The confirmation of the double-top came when the stock price dropped below the ‘valley’ low of 242.60 (equivalent to 1213 before the split) between the two tops on Jan 7 ‘11. That gave a minimum downward target of 210.80. (Why? The price difference between the second top of 274.40 and the ‘valley’ low of 242.60 is 31.80; the downward target is 242.60 – 31.80 = 210.80.)
The stock fell to the support level of 215 and the 200 day EMA in Feb ‘11, bounced up and then dropped to a low of 208.60 on Feb 24 ‘11 – meeting the minimum downward target. The bulls took the opportunity to start a new rally that reached a top of 260.40 in Apr ‘11. Note that there wasn’t much volume support for the rally, indicating it would not sustain for long. Simultaneously, the technical indicators – particularly the slow stochastic and the RSI – signalled overbought conditions.
This time, the bears were in no mood to relent. The stock price dropped below all three EMAs to the support level of 215 in end-May ‘11. On Jun 2 ‘11, the price fell below the support level of 215, indicating the beginning of a bear market. The ‘death cross’ of the 50 day EMA below the 200 day EMA (marked by light blue circle) three weeks later confirmed a bear market.
A pullback to the support-turned-resistance level of 215 in Jul ‘11 provided the bears with another opportunity to sell. A waterfall-like drop to a low of 139 on Aug 26 ‘11 was followed by a ‘dead-cat bounce’ and then a new low of 137.60 on Sep 13 ‘11 (a day after the 5:1 stock split). A spirited rally saw the stock climbing above all three EMAs to a high of 207.90 on Oct 28 ‘10.
The failure to test the resistance level of 215 was a sign of weakness, and the Tata Motors stock price has drifted below all three EMAs once more. The technical indicators are looking bearish, which means the correction is not over yet.

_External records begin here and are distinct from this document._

Relaxed structures: I-42d CuGaTe2(110) on P213 FeSi(110)

1 cell of CuGaTe2(110) on 2 of FeSi(110), with [1-1-1] along [1-11]; the film is strained by +3.9% and +3.6% in the plane and −2.3% along its normal. The learned potential PET-MAD placed the film on the substrate, for up to three pairs of terminations. DFT then relaxed up to 6 Å on each side of the interface, with the rest of the substrate held and the rest of the film rigid, and the same atoms of each slab alone.

The interface (11 Cu, 64 Fe, 11 Ga, 64 Si and 22 Te atoms), relaxed in r2SCAN+rVV10:
172
Lattice="4.3987 6.2207 0 -4.3987 6.2207 0 0 0 60.48" pbc="T T F"
Si -1.744 6.091 7.013
Si 2.655 6.091 7.013
Si 1.746 3.683 7.607
Fe 0.466 5.555 7.587
Si 1.746 9.903 7.607
Fe 0.466 11.775 7.587
Fe -0.473 3.19 8.238
Fe -0.473 9.41 8.238
Fe -2.67 7.746 8.398
Fe 1.729 7.746 8.398
Si -0.42 1.023 8.923
Si -0.42 7.244 8.923
Fe -1.699 5.338 9.146
Fe 2.7 5.338 9.146
Si 0.408 4.687 9.674
Si 0.408 10.908 9.674
Si -1.794 3.083 10.046
Si -1.794 9.303 10.046
Fe 0.481 2.402 10.613
Si -2.598 6.806 10.619
Si 1.801 6.806 10.619
Fe 0.481 8.622 10.613
Fe -0.491 6.226 11.329
Fe 3.907 6.226 11.329
Fe -2.691 4.657 11.495
Fe 1.708 4.657 11.495
Si -0.405 4.094 12.175
Fe -1.707 8.473 12.172
Fe 2.692 8.473 12.172
Si -0.405 10.314 12.175
Si 0.401 1.555 12.736
Si 0.401 7.776 12.736
Si -1.798 6.221 13.155
Si 2.601 6.221 13.155
Si -2.601 3.678 13.723
Si 1.798 3.678 13.723
Fe -3.902 5.518 13.723
Fe 0.497 5.518 13.723
Fe -0.497 3.11 14.425
Fe -0.497 9.331 14.425
Fe -2.696 7.776 14.576
Fe 1.703 7.776 14.576
Si -0.401 0.988 15.278
Fe -1.703 5.368 15.278
Fe 2.696 5.368 15.278
Si -0.401 7.208 15.278
Si 0.401 4.665 15.846
Si 0.401 10.886 15.846
Si -1.798 3.11 16.266
Si -1.798 9.331 16.266
Fe 0.497 2.408 16.833
Si -2.601 6.788 16.833
Si 1.798 6.788 16.833
Fe 0.497 8.629 16.833
Fe -0.497 6.221 17.536
Fe 3.902 6.221 17.536
Fe -2.696 4.666 17.686
Fe 1.703 4.665 17.686
Si -0.401 4.098 18.389
Fe -1.703 8.478 18.389
Fe 2.696 8.478 18.389
Si -0.401 10.319 18.389
Si 0.401 1.555 18.956
Si 0.401 7.776 18.956
Si -1.798 6.221 19.376
Si 2.601 6.221 19.376
Si -2.601 3.678 19.944
Si 1.798 3.678 19.944
Fe -3.902 5.518 19.944
Fe 0.497 5.518 19.944
Fe -0.497 3.11 20.646
Fe -0.497 9.331 20.646
Fe -2.696 7.776 20.797
Fe 1.703 7.776 20.797
Si -0.401 0.988 21.499
Fe -1.703 5.368 21.499
Fe 2.696 5.368 21.499
Si -0.401 7.208 21.499
Si 0.401 4.665 22.067
Si 0.401 10.886 22.067
Si -1.798 3.11 22.486
Si -1.798 9.331 22.486
Fe 0.497 2.408 23.054
Si -2.601 6.788 23.054
Si 1.798 6.788 23.054
Fe 0.497 8.629 23.054
Fe -0.497 6.221 23.756
Fe 3.902 6.221 23.756
Fe -2.696 4.666 23.907
Fe 1.703 4.665 23.907
Si -0.401 4.098 24.609
Fe -1.703 8.478 24.609
Fe 2.696 8.478 24.609
Si -0.401 10.319 24.609
Si 0.401 1.555 25.177
Si 0.401 7.776 25.177
Si -1.798 6.221 25.597
Si 2.601 6.221 25.597
Si 1.799 3.676 26.165
Fe -3.9 5.517 26.161
Fe 0.497 5.518 26.162
Si 1.799 9.895 26.164
Fe -0.492 3.113 26.86
Fe -0.491 9.334 26.862
Fe -2.69 7.772 27.014
Fe 1.706 7.771 27.018
Si -0.397 0.974 27.712
Fe -1.704 5.362 27.716
Fe 2.679 5.358 27.714
Si -0.395 7.198 27.718
Si 0.418 4.688 28.285
Si 0.415 10.915 28.285
Si -1.797 3.098 28.679
Si -1.788 9.32 28.688
Fe 0.512 2.429 29.235
Fe 0.5 8.641 29.244
Si -2.605 6.769 29.298
Si 1.808 6.769 29.345
Fe 3.934 6.243 29.913
Fe -0.482 6.243 29.993
Fe -2.656 4.62 30.138
Fe 1.736 4.617 30.154
Si -0.374 4.11 30.697
Si -0.374 10.365 30.715
Fe 2.717 8.527 30.835
Fe -1.682 8.491 30.852
Si 0.418 1.524 31.309
Si 0.506 7.784 31.33
Cu 2.68 6.324 32.019
Ga -1.667 6.355 32.053
Te -2.675 3.801 32.683
Te 1.924 3.856 32.691
Te 3.105 7.015 34.552
Ga 0.98 2.261 34.686
Te -1.199 6.973 34.664
Cu 0.914 8.415 34.765
Te 0.973 10.148 36.645
Cu -1.266 5.383 36.674
Ga 3.108 5.399 36.672
Te 0.872 3.903 36.756
Cu 0.931 2.271 38.742
Te -1.312 6.999 38.684
Ga 0.931 8.51 38.741
Te 3.173 6.998 38.795
Te 0.974 3.889 40.758
Ga -1.27 5.399 40.813
Cu 3.131 5.382 40.811
Te 0.887 10.109 40.869
Te 3.086 6.999 42.83
Ga 0.931 2.29 42.886
Te -1.226 6.998 42.94
Cu 0.931 8.492 42.887
Te 0.973 10.109 44.903
Te 0.887 3.889 45.015
Cu -1.267 5.382 44.957
Ga 3.129 5.399 44.958
Cu 0.931 2.271 47.032
Te -1.312 6.999 46.975
Ga 0.931 8.51 47.032
Te 3.173 6.998 47.085
Te 0.967 3.882 49.04
Ga -1.26 5.412 49.111
Cu 3.122 5.377 49.133
Te 0.898 10.117 49.162
Te 3.028 7.062 51.12
Ga 0.915 2.251 51.158
Te -1.223 7.027 51.225
Cu 0.881 8.631 51.286
Cu -1.369 4.926 52.637
Ga 3.223 4.929 52.624
Te 0.899 3.824 53.267
Te 0.932 9.999 53.474

The strained slab of I-42d CuGaTe2(110) alone (11 Cu, 11 Ga and 22 Te atoms), relaxed in r2SCAN+rVV10:
44
Lattice="4.3987 6.2207 0 -4.3987 6.2207 0 0 0 34.56" pbc="T T F"
Te 0.977 9.989 6.72
Te 1.014 3.824 6.914
Cu 3.279 4.922 7.519
Ga -1.311 4.922 7.555
Te 3.142 7.007 8.945
Cu 1.05 8.61 8.889
Ga 1.005 2.235 9.012
Te -1.104 7.047 9.041
Cu -1.192 5.367 11.024
Te 1.031 10.094 11.009
Te 0.952 3.849 11.121
Ga 3.182 5.388 11.056
Cu 0.997 2.244 13.133
Te -1.247 6.972 13.075
Ga 0.996 8.483 13.132
Te 3.238 6.972 13.186
Te 1.039 3.862 15.149
Ga -1.205 5.372 15.204
Cu 3.196 5.355 15.203
Te 0.953 10.082 15.261
Te 3.151 6.972 17.221
Ga 0.996 2.263 17.278
Te -1.161 6.972 17.331
Cu 0.996 8.465 17.278
Cu -1.202 5.355 19.348
Ga 3.194 5.372 19.35
Te 1.039 10.082 19.295
Te 0.953 3.862 19.406
Cu 0.997 2.244 21.424
Te -1.247 6.972 21.366
Ga 0.996 8.483 21.423
Te 3.238 6.972 21.477
Te 1.032 3.855 23.432
Ga -1.195 5.385 23.502
Cu 3.187 5.35 23.524
Te 0.963 10.09 23.554
Ga 0.98 2.224 25.55
Te 3.093 7.035 25.512
Te -1.158 7 25.616
Cu 0.946 8.604 25.678
Cu -1.304 4.899 27.029
Ga 3.288 4.902 27.016
Te 0.964 3.797 27.658
Te 0.997 9.972 27.865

The MACD has crossed below the signal line and is about to enter the negative zone. The ROC has dropped below its 10 day MA and is trying to cling to the ‘0’ line. The RSI is on the verge of slipping below the 50% level. The slow stochastic has fallen sharply below its 50% level.
Gross global sales in Nov ‘11 were higher than that in Nov ‘10. Whether profits have increased proportionately or not will be known only when Q3 results are announced. At its recent low of 137.60, the stock has fallen a huge 50% from its Dec ‘10 peak of 276.30 – underperforming the Sensex by two times.
Is this a good time to start accumulating the stock? Technically, no. There is a good possibility that the Sep ‘11 low may be tested and broken. Even if it doesn’t break the previous low, such a large-cap index stock is likely to consolidate for a while and enter some sort of a bottoming pattern. That would be a better time to start accumulation.
Bottomline? The stock chart pattern of Tata Motors is in a bear market and is expected to test its recent low. Fundamentally strong but beaten down large-cap stocks should find a place in small investor portfolios. If you don’t have the chart reading ability to time your entry, start buying small quantities on dips below 160. But such stocks are meant for long-term wealth building. Don’t expect miracles in the short-term.